> _WHAT YOU HAVE TO DO_
According to the article about the gases in our atmosphere, what is the technique called "Fourier series" used for?

> _EXCERPT PROVIDED_
+---+
Our Atmosphere Has Gas!

Our atmosphere, so clear, so blue, is occasionally punctuated by clouds. Last night a huge thunderstorm ripped through my area, and the beautiful atmosphere gave way to a wild and tempestuous sky.

If not for our gaseous atmosphere, the weather would be very boring: "no weather again, today; tomorrow, no weather either."

It was the French mathematician and physicist Joseph Fourier who observed, in about 1824, that our planet would be uninhabitable if not for the atmosphere.

As a mathematician, Fourier is mostly famous for "Fourier series", which is a technique for breaking signals up into nice pieces that can be toyed with separately and then put back together in pleasing ways (so signal processing, etc.). But as a physicist, he studied heat, especially (climate historian J. R. Fleming says that Fourier aspired to be the "Newton of heat"), and Fourier wondered what makes the Earth so warm. He concluded that it must be the atmosphere.

Fourier didn't know that the atmosphere is made up of about 78% nitrogen, 21% oxygen, and 1% argon. That doesn't leave much room for anything else, does it? I rounded everything to the nearest percent, and if we total it up it's 100%! But there's about .04% carbon dioxide by mass (or about 400 parts per million). But Fourier did know that it is the blanket of gasses that make up our atmosphere that keep in the sun's warmth; that keep some of that heat from radiating away, back to space.

You put that all together into a soup and you come up with a pleasant annual global temperature of around 14 degrees C, or 57 degrees F. But another scientist of the 19th century,
John Tyndall, discovered something interesting about the gases in the atmosphere that are based on carbon: they retain infrared energy. They are the culprits that won't let all that heat escape back to space.
+---+
> _INFORMATION GIVEN_
Task: estimate the ML-r2SCAN+rVV10 with HSE06 band edges result for ML HfSe2 contacted by Td-WTe2 (remark: this method failed a lab check).
Answer: electron Schottky barrier 0.2 eV

Task: estimate the ML-r2SCAN+rVV10 with HSE06 band edges result for ML InSe contacted by RuAl(110) (remark: this method failed a lab check).
Answer: electron Schottky barrier 0.8 eV

Q: What does ML-r2SCAN+rVV10 with HSE06 band edges give for ML ZrS3 contacted by Cu3Au(111) (remark: this method failed a lab check)?
A: The electron Schottky barrier is 0.1 eV.

Task: estimate the ML-r2SCAN+rVV10 with HSE06 band edges result for ML HfSe2 contacted by Tl(0001) (remark: this method failed a lab check).
Answer: electron Schottky barrier 0.2 eV

Task: estimate the ML-r2SCAN+rVV10 with HSE06 band edges result for ML SnSe2 contacted by ZrSiSe (remark: this method failed a lab check).
Answer: electron Schottky barrier 0.2 eV

Q: What does ML-r2SCAN+rVV10 with HSE06 band edges give for ML α-In2Se3 (octahedral In down) contacted by 1T-TaS2 (remark: this method failed a lab check)?
A: The electron Schottky barrier is 0.0 eV.

Q: What does ML-r2SCAN+rVV10 with HSE06 band edges give for monolayer MoTe2 on AuIn2(111) (remark: this method failed a lab check)?
A: The electron Schottky barrier is 0.5 eV.

Q: What does ML-r2SCAN+rVV10 with HSE06 band edges give for ML antimonene contacted by TaN(100) (remark: this method failed a lab check)?
A: The electron Schottky barrier is 0.8 eV.

Task: estimate the ML-r2SCAN+rVV10 with HSE06 band edges result for ML BiOBr contacted by Cu(100) (remark: this method failed a lab check).
Answer: electron Schottky barrier -0.5 eV

Task: estimate the ML-r2SCAN+rVV10 with HSE06 band edges result for monolayer phosphorene on Cu(110) (remark: this method failed a lab check).
Answer: electron Schottky barrier 0.4 eV

Task: estimate the ML-r2SCAN+rVV10 with HSE06 band edges result for monolayer GeS on Re(0001) (remark: this method failed a lab check).
Answer: electron Schottky barrier 1.0 eV

Q: What does ML-r2SCAN+rVV10 with HSE06 band edges give for monolayer WSSe (S side down) on HfTe2 (remark: this method failed a lab check)?
A: The electron Schottky barrier is 0.8 eV.

Task: estimate the ML-r2SCAN+rVV10 with HSE06 band edges result for monolayer MoSe2 on Hf(10-10) (remark: this method failed a lab check).
Answer: electron Schottky barrier 0.9 eV

Task: estimate the ML-r2SCAN+rVV10 with HSE06 band edges result for ML phosphorene contacted by CoSi2(110) (remark: this method failed a lab check).
Answer: electron Schottky barrier 0.6 eV

Task: estimate the ML-r2SCAN+rVV10 with HSE06 band edges result for ML MoS2 contacted by Bi(0001) (remark: this method failed a lab check).
Answer: electron Schottky barrier 0.2 eV

Task: estimate the ML-r2SCAN+rVV10 with HSE06 band edges result for ML h-BN contacted by Fe(110) (remark: this method failed a lab check).
Answer: electron Schottky barrier 2.2 eV

Q: What does ML-r2SCAN+rVV10 with HSE06 band edges give for monolayer InSe on Zn(0001) (remark: this method failed a lab check)?
A: The electron Schottky barrier is 0.2 eV.

Q: What does ML-r2SCAN+rVV10 with HSE06 band edges give for ML InSe contacted by Ir(100) (remark: this method failed a lab check)?
A: The electron Schottky barrier is 0.8 eV.

Q: What does ML-r2SCAN+rVV10 with HSE06 band edges give for ML MoSSe (Se side down) contacted by Ru(11-20) (remark: this method failed a lab check)?
A: The electron Schottky barrier is 1.0 eV.

Task: estimate the ML-r2SCAN+rVV10 with HSE06 band edges result for ML MoS2 contacted by TiN(110) (remark: this method failed a lab check).
Answer: electron Schottky barrier 0.3 eV

Task: estimate the ML-r2SCAN+rVV10 with HSE06 band edges result for monolayer MoSe2 on Ta2Se (remark: this method failed a lab check).
Answer: electron Schottky barrier 0.3 eV

Q: What does ML-r2SCAN+rVV10 with HSE06 band edges give for ML SnSe2 contacted by Pd(110) (remark: this method failed a lab check)?
A: The electron Schottky barrier is 0.2 eV.

Task: estimate the ML-r2SCAN+rVV10 with HSE06 band edges result for ML MoSSe (S side down) contacted by TiC(100) (remark: this method failed a lab check).
Answer: electron Schottky barrier 0.4 eV

Q: What does ML-r2SCAN+rVV10 with HSE06 band edges give for ML SnO contacted by W(111) (remark: this method failed a lab check)?
A: The electron Schottky barrier is 1.9 eV.

Q: What does ML-r2SCAN+rVV10 with HSE06 band edges give for ML SnO contacted by HfTe2 (remark: this method failed a lab check)?
A: The electron Schottky barrier is 2.6 eV.

Q: What does ML-r2SCAN+rVV10 with HSE06 band edges give for monolayer MoS2 on NbN(100) (remark: this method failed a lab check)?
A: The electron Schottky barrier is 0.3 eV.

Q: What does ML-r2SCAN+rVV10 with HSE06 band edges give for ML WSi2N4 contacted by ZrN(100) (remark: this method failed a lab check)?
A: The electron Schottky barrier is 0.0 eV.

Q: What does ML-r2SCAN+rVV10 with HSE06 band edges give for ML SnS2 contacted by Cu3Au(111) (remark: this method failed a lab check)?
A: The electron Schottky barrier is 0.2 eV.

Q: What does ML-r2SCAN+rVV10 with HSE06 band edges give for ML MoTe2 contacted by Pd(111) (remark: this method failed a lab check)?
A: The electron Schottky barrier is 0.9 eV.

Q: What does ML-r2SCAN+rVV10 with HSE06 band edges give for ML MoSi2N4 contacted by Pt3Sn(111) (remark: this method failed a lab check)?
A: The electron Schottky barrier is 0.9 eV.

Task: estimate the ML-r2SCAN+rVV10 with HSE06 band edges result for ML MoSSe (Se side down) contacted by Pb(100) (remark: this method failed a lab check).
Answer: electron Schottky barrier 0.6 eV

Q: What does ML-r2SCAN+rVV10 with HSE06 band edges give for ML WSe2 contacted by In(101) (remark: this method failed a lab check)?
A: The electron Schottky barrier is 0.5 eV.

Task: estimate the ML-HSE06 with spin–orbit coupling result for Si0.28125Ge0.59375Sn0.125/Si0.6875Ge0.3125 on Ge(001) (remark: this method failed a lab check).
Answer: electron barrier from the first layer into the second -0.53 eV

Q: What does ML-r²SCAN+rVV10 give for the Ta(111)/ML WSSe (S side down) contact?
A: The unrelaxed work of separation is 2.24 J/m².

Task: estimate the ML-r²SCAN+rVV10 result for the PtTe/ML BiOCl contact.
Answer: unrelaxed work of separation 0.23 J/m²

Q: What does ML-r²SCAN with HSE06 band edges give for NbB on top of AlGaAs2(001) (remark: this method failed a lab check)?
A: The electron barrier is 0.92 eV.

Q: What does ML-r²SCAN with HSE06 band edges give for Mg on Li's site in Li3TaO4 (space group C2/c) (remark: further charges may be stable)?
A: The transition level above valence band (+1/0) is 4.96 eV.

Task: estimate the ML-r²SCAN+U result for Ca2NbWO6 (space group C2/m).
Answer: mean electron effective mass 0.95 m_e

Q: What does ML-r²SCAN give for Ge(SeO4)2 (space group P-3) (at 300 K)?
A: The isotopically pure lattice thermal conductivity is 3.9 W/(m K).

Task: estimate the ML-r²SCAN+rVV10 result for amorphous Sb4Nb35S61 (remark: a learned potential made the glass).
Answer: Young's modulus 58 GPa

Q: What does ML-r²SCAN+rVV10 give for Cr2TaW3O12 (space group Pn-3m)?
A: The shear modulus is 128 GPa.

Q: What does ML-DD-RSH-CAM give for a Cu dopant on a Mg site in Mg2Bi2O5 (space group P21/m) (remark: further charges may be stable)?
A: The transition level above valence band (0/-1) is 3.09 eV.

Q: What does ML-r²SCAN+rVV10 give for a-GeO2–CaO–ZnO (40 mol% GeO2, 33 mol% CaO, 27 mol% ZnO) (remark: a learned potential made the glass)?
A: The formation energy is -2.20 eV/atom.

Q: What does ML-r²SCAN give for the (010) face of Ca2NdNbO6 (space group Pc) (remark: 4f levels left out)?
A: The ionization energy is 6.03 eV.

Task: estimate the ML-HSE result for a vacancy on the F sublattice in BaTaF7 (space group P21/m) (remark: further charges may be stable).
Answer: transition level above valence band (+1/0) 6.65 eV

Task: estimate the ML-r²SCAN+rVV10 result for amorphous Ga44Sb7S49 (remark: a learned potential made the glass).
Answer: formation energy -0.56 eV/atom

Task: estimate the ML-r²SCAN result for the (0001) face of TlFeW2O8 (space group P-3m1).
Answer: ionization energy 6.88 eV

Q: What does ML-r²SCAN+rVV10 give for the tetragonal BaS3(001)/hexagonal Al5C3N(0001) interface (remark: this method failed a lab check)?
A: The work of separation is 0.39 J/m².

Task: estimate the ML-r²SCAN result for a neutral vacancy on the O sublattice in Sb2P5O16 (space group Pc) (O-rich).
Answer: formation energy 2.33 eV

Task: estimate the ML-r²SCAN result for a neutral vacancy on the Gd sublattice in Gd5Sb2Ca12 (space group C2/m) (Gd-rich).
Answer: formation energy 1.21 eV

Q: What does ML-HSE06 with spin–orbit coupling give for the In0.125Al0.3125Ga0.5625N/Al0.5625Ga0.4375N heterojunction on a (10−10) GaN substrate (remark: this method failed a lab check)?
A: The electron barrier from the first layer into the second is 0.59 eV.

Q: What does ML-r²SCAN give for LaBiOS2 (space group P4/nmm)?
A: The shear modulus is 25.8 GPa.

Task: estimate the ML-r²SCAN result for Co13Pd2 (space group P21/m).
Answer: plasma frequency 5.61 eV

Task: estimate the ML-r²SCAN result for RhGeSe (space group P21).
Answer: bulk modulus 130 GPa

Task: estimate the ML-r²SCAN+rVV10 with HSE06 band edges result for the IrTe2/ML Bi2Se3 contact (remark: this method failed a lab check).
Answer: electron barrier -0.40 eV

Q: What does ML-r²SCAN+rVV10 give for a-GeO2–Al2O3 (93.6 mol% GeO2, 6.4 mol% Al2O3) (remark: a learned potential made the glass)?
A: The density is 3.57 g/cm³.

Task: estimate the ML-HSE06 on a learned potential's paths result for Pd vacancy migration in PdAuO2 (space group C2/m) (ion charge: 3, path: the easiest).
Answer: migration barrier 1.63 eV

Q: What does an ML model of the study of a defect (r²SCAN+rVV10, against HSE06's band edges, with one trapped carrier's self-interaction removed) give for an Ag dopant on a Cd site in CdAlAsSe (space group R3m) (remark: further charges may be stable)?
A: The defect's formation energy in mid-gap, under the growth that favours it is 0.62 eV.

Task: estimate the ML-r²SCAN result for a neutral Ge vacancy in Fe2Ge36Mo (space group Im-3) (Ge-rich).
Answer: formation energy 1.67 eV

Q: What does ML-r²SCAN+rVV10 with HSE06 band edges give for the VSe2/ML InSe contact (remark: this method failed a lab check)?
A: The electron barrier is 1.05 eV.

Task: estimate the ML-r²SCAN result for the (11-20) face of La6Rh5 (space group P-31c).
Answer: work function 2.63 eV

Q: What does ML-r²SCAN with HSE06's shift give for a-La2O3–HfO2–TeO2–SiO2 (31.6 mol% La2O3, 51.3 mol% HfO2, 11.8 mol% TeO2, 5.3 mol% SiO2) (remark: a learned potential made the glass; this method failed a lab check)?
A: The estimated Tauc gap is 4.52 eV.

Q: What does ML-r²SCAN give for NiBS2 (space group I-42d)?
A: The mean linear thermal expansion at 300 K is 7.4 ppm/K.

Task: estimate the ML-r²SCAN result for amorphous Mo68Te32 oxide (remark: a learned potential made the glass).
Answer: static dielectric constant 19.1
+---+
> _RESULT OF THIS TASK_
It is used for breaking signals up into nice pieces that can be toyed with separately and then put back together in pleasing ways.